> **Problem statement**
Transcribe the full listing, keeping every word as it stands.

> **Data shown**
DFT results

Task: estimate the PET-MAD-S 1.6 (machine-learned potential) result for B8N7P [Cm, No. 8] (+1.6% uniaxial deformation along [100]).
Answer: mean atomic volume 6.6 Å³ per atom

As measured, unstrained BiTaO4 (phase not stated) has a band gap of 2.7 eV.
Task: estimate the PBE result for BiTaO4 [Cmc21] (+1.5% uniaxial strain along [100], other dimensions held).
Answer: theoretical energy gap 2.46 eV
DFT results

Q: What does HSE give for InGaZnO4 (space group R3m) (+4.5% shear strain between [11-20] and [1-100])?
A: The theoretical energy band gap is 2.94 eV.
As measured, unstrained InGaZnO4 (R-3m) has a band gap of 3.27 eV (powder, optical gap).

Task: estimate the rev-vdW-DF2 result for tetragonal CHN (space group I4mm) (at 2 GPa).
Answer: CBM effective mass 1.39 mₑ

> **Expected answer**
DFT results

Task: estimate the PET-MAD-S 1.6 (machine-learned potential) result for B8N7P [Cm, No. 8] (+1.6% uniaxial deformation along [100]).
Answer: mean atomic volume 6.6 Å³ per atom

As measured, unstrained BiTaO4 (phase not stated) has a band gap of 2.7 eV.
Task: estimate the PBE result for BiTaO4 [Cmc21] (+1.5% uniaxial strain along [100], other dimensions held).
Answer: theoretical energy gap 2.46 eV
DFT results

Q: What does HSE give for InGaZnO4 (space group R3m) (+4.5% shear strain between [11-20] and [1-100])?
A: The theoretical energy band gap is 2.94 eV.
As measured, unstrained InGaZnO4 (R-3m) has a band gap of 3.27 eV (powder, optical gap).

Task: estimate the rev-vdW-DF2 result for tetragonal CHN (space group I4mm) (at 2 GPa).
Answer: CBM effective mass 1.39 mₑ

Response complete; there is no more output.